The descent into madness plot is nothing new, but “The Lighthouse” is a fantastically designed variation. It’s not surprising that this began as a reworking of an Allen Edgar Poe story; one of the earliest films to feature a character having a psychotic break from reality that comes to my mind is D.W. Griffith’s “The Avenging Conscience; or Thou Shalt Not Kill” (1914), which is based on Poe writings. Nor are comparisons made here surprising to the works of Robert Louis Stevenson, who besides penning nautical adventures, authored “The Strange Case of Dr. Jekyll and Mr. Hyde,” a famous instance of the sort of doubling theme hinted at in “The Lighthouse” with the two Thomases, the one wanting the other’s job and that other paranoid of him stealing it, as well as of a drug-induced lunacy from the novella that aligns with the inebriated states of the lighthouse keepers. Madness became a predominant theme in the Expressionist and art films of Weimar Germany, too, but “The Lighthouse” reminds me more of the Scandinavian cinema that began to emerge in the 1910s--namely, in the oeuvres of Victor Sjöström and Mauritz Stiller--that intrinsically connected characters’ fates and mentality to the harshness of nature. Likewise, the characters of “The Lighthouse” become victims of their environment, which is felicitously reflected in the contours, shades and art of the picture.
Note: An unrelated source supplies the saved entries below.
At the DFT-r2SCAN level, PtGaSi₂ in No. 164 shows a volume of 16.7 Å³/atom.
According to DFT-r2SCAN, ordered Ga₀.₅Al₀.₅O in No. 166 has a volume of 10.3 Å³/atom.
At the r2SCAN+rVV10 level, Mg₂SbI in No. 122 shows a volume of 35.5 Å³/atom.
According to DFT-r2SCAN, NdHfAl2 in Cmcm has a volume of 23.1 Å³/atom.
At the DFT-r2SCAN level, BaMgPb in P4/nmm shows a volume of 34.1 Å³/atom.
At the DFT-r2SCAN level, Cr2GeC in R-3m shows a volume of 12.1 Å³/atom.
At the r2SCAN+rVV10 level, TiGe₂N₄ in No. 148 shows a volume of 12.8 Å³/atom.
According to r2SCAN+rVV10, VSbF₈ in No. 2 has a volume of 14.0 Å³/atom.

Computed values

| compound | space group | case | functional | remark | result |
|---|---|---|---|---|---|
| HgZn7S7Te | Pm | neutral Zn vacancy (site 1 of 7), 32-atom cell | DFT (LDA) | - | largest spin moment on one atom 0.000 μB |
| delafossite YCuO2 | R-3m, No. 166 | Rh dopant on a Cu site (Rh_Cu), x_Rh = 25% | PBEsol+U | doubtful: differences from other cells or methods may come from unequal k-meshes, smearings or other settings | largest spin moment on one atom 1.529 μB |
| rhombohedral KNbO3 | R3m, No. 160 | Ta dopant on a K site (Ta_K), 1-in-7 replacement | MS-PBEl | doubtful: differences from other cells or methods may come from unequal k-meshes, smearings or other settings | largest spin moment on one atom 0.605 μB |
| (100)-oriented HfVO4 surface | C2/m, No. 12 | t_film = 6.0 Å | DFT-HSE06 | - | largest spin moment on one atom 0.799 μB |
| MgCoCrS4 | Imma, No. 74 | - | PBEsol+U | - | largest spin moment on one atom 3.104 μB |
| (100)-oriented PuOBr surface | P4/nmm, No. 129 | t_film = 10.1 Å | DFT-PBEsol | - | largest spin moment on one atom 4.291 μB |
| fluorite-type AmO2 | - | - | MS-PBEl | - | largest spin moment on one atom 5.294 μB |
| Na2H2Ni3P2O10 | P-1, No. 2 | - | DFT (LDA) | - | largest spin moment on one atom 1.560 μB |
| MnCr2O8 | P-3 | sheet, 2 layers | r2SCAN+rVV10 | - | largest spin moment on one atom 2.518 μB |
| MgZnO2 | Pm | N substituting for O (site 2 of 6), 1 in 16 | DFT-r2SCAN | doubtful | largest spin moment on one atom 0.529 μB |
| NiSiO3 | C2/c | - | PBEsol+SOC | - | largest spin moment on one atom 1.610 μB; largest orbital moment on one atom, in size 0.152 μB |
| zircon-type TmCrO4 | - | - | N12-SX | doubtful: the run may have ended in a false, metastable or unconverged electronic or spin state | largest spin moment on one atom 2.001 μB |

Calculated properties

## L10 AuCu in P4/mmm
RPA@r2SCAN results
remark: doubtful: it includes the strain energy of another functional's geometry
ΔH_f: -0.06 eV atom⁻¹
experiment: formation enthalpy -18 kJ/mol (at 320 K, by liquid tin solution calorimetry)

## KZnInCl6 in P312
r2SCAN meta-GGA results
ΔH_f: -1.59 eV atom⁻¹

The square, 1.19:1 aspect ratio and the black-and-white photography are apt for both the lighthouse setting and its confinement surrounded by the stormy seas and even prayed upon from above by the seabirds. Today’s usual widescreen presentation wouldn’t have the same claustrophobic effect. Shooting on orthochromatic, black-and-white 35mm film, with its low sensitivity, too, surely helps control the light given off by the lighthouse, kerosene lamps and stars, while maintaining the dark voids that escape their illumination. Indeed, “The Lighthouse” has received much praise for its cinematography (including its only Oscar nomination), as well as some for its production design. Perhaps, not receiving due credit, however, is the soundscape. Mostly relying upon the diegetic sounds of the location contributes to the sense that the fog horns, crashing waves, birds squawking and engine noise are driving the protagonist mad, as much so as his supervisor’s belligerence, chatter and farting. Although this two-hander calls for showy acting and the characters are considerably clichés--both characters even say as much about the other at one point or another--Robert Pattinson and Willem Dafoe do well, aided by a camera, as well as the scenario, practically exclusively focused on them, to keep the spectator’s engagement.
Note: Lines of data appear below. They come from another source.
Computed values

Electrons in VNbCaO₆ (P-31c, #163) was studied in HSE06+SOC (remark: The electrons are so heavy that they may hop rather than move in bands, which the calculation assumes), where its Seebeck coefficient (1e+18 cm⁻³ doping, 300 K) equals -784 uV/K, its Seebeck coefficient (1e+19 cm⁻³ doping, 300 K) equals -585 uV/K, its Seebeck coefficient (1e+20 cm⁻³ doping, 300 K) equals -388 uV/K and its Seebeck coefficient (1e+21 cm⁻³ doping, 300 K) equals -201 uV/K.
DFT results

With r2SCAN+rVV10 with HSE06 band edges, we obtain for the point defect Te_I in HfI4 in C2/c (site 8f at 0.17 0.12 0.37, in the growth that favours it most) a ΔEf(q = +1) with the Fermi energy at the VBM of 0.72 eV, a ΔEf(q = 0) with the Fermi energy at the VBM of 1.41 eV and a ΔEf(q = -1) with the Fermi energy at the VBM of 2.67 eV.
With PBE0, we obtain for Sr on Hf's site next to W on Hf's site in HfZrO4 in Pc (an ordered alloy) (remark: the host may rearrange around Sr_Hf–W_Hf(+3); the host may rearrange around Sr_Hf(+1)) a pair binding energy (isolated defects minus complex) for Sr_Hf^+1 + W_Hf^+2 ⇌ (Sr_Hf-W_Hf)^+3 of 0.20 eV.
Calculations on Cl_i migration in CdTe (zinc-blende, q=-1) with r2SCAN (remark: this method missed its lab check) yield a ΔEm for three-dimensional migration of 0.83 eV.
Calculations on the point defect Si_Al in Al4O7Sn in Pmn21 (site 4b at 0.12 0.17 0) with r2SCAN with HSE06 band edges yield a (+1/0) thermodynamic transition level above the valence band edge of 3.85 eV and a donor ionization energy (+1/0) of 0.82 eV.
Calculations on Sn10Y11(110) surface in I4/mmm (outermost layer 2 Sn, subsurface 2 Sn and YSn2) with r2SCAN yield a vacuum work function of 4.6 eV.
Calculations on the point defect V_Cu^0 in Cu2Mg3Sc2 in Cmmm (Cu-rich) with r2SCAN yield a formation energy E_f of 1.3 eV.
With r2SCAN+U, we obtain for Ca2MnO8Ta2(110) surface in C2/c (outermost layer CaO, subsurface O, from the bulk band edges) an IP of 3.9 eV.
Calculations on the point defect V_Ca in Ca2MgO3 in P-3m1 (in the growth that favours it most) with r2SCAN with HSE06 band edges yield a defect formation enthalpy with the Fermi energy at midgap of -0.18 eV.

I’d be remiss if I didn’t comment on the psycho-sexual dynamic in the horror of “The Lighthouse,” as well. As its maker Robert Eagers puts it, “Nothing good happens when two men are trapped in a giant phallus.” The phallic nature of the lighthouse is reinforced by Dafoe’s character’s guarded control of it, including for seemingly sexual gratification. Pattinson’s protagonist, then, desires entry to this domain not only for reasons of professional advancement, but also for sexual engagement. Instead, his madness is partly driven by sexual dissatisfaction and displacement, from the mermaid engraving to the delusions of an actual fish-woman and his conflation of her with his supervisor played by Dafoe and with birds, to the lighthouse-inspired phallocentric struggle over submission and dominance between the two men. “The Lighthouse” is quite a perverse twist on the familiar fallacy of madness, although it’s not the first time in film history a lighthouse has symbolized sex and, specifically, a penis--for one, an insert shot of a lighthouse proved an amusing workaround the Hays Code in “Casablanca” (1942/43).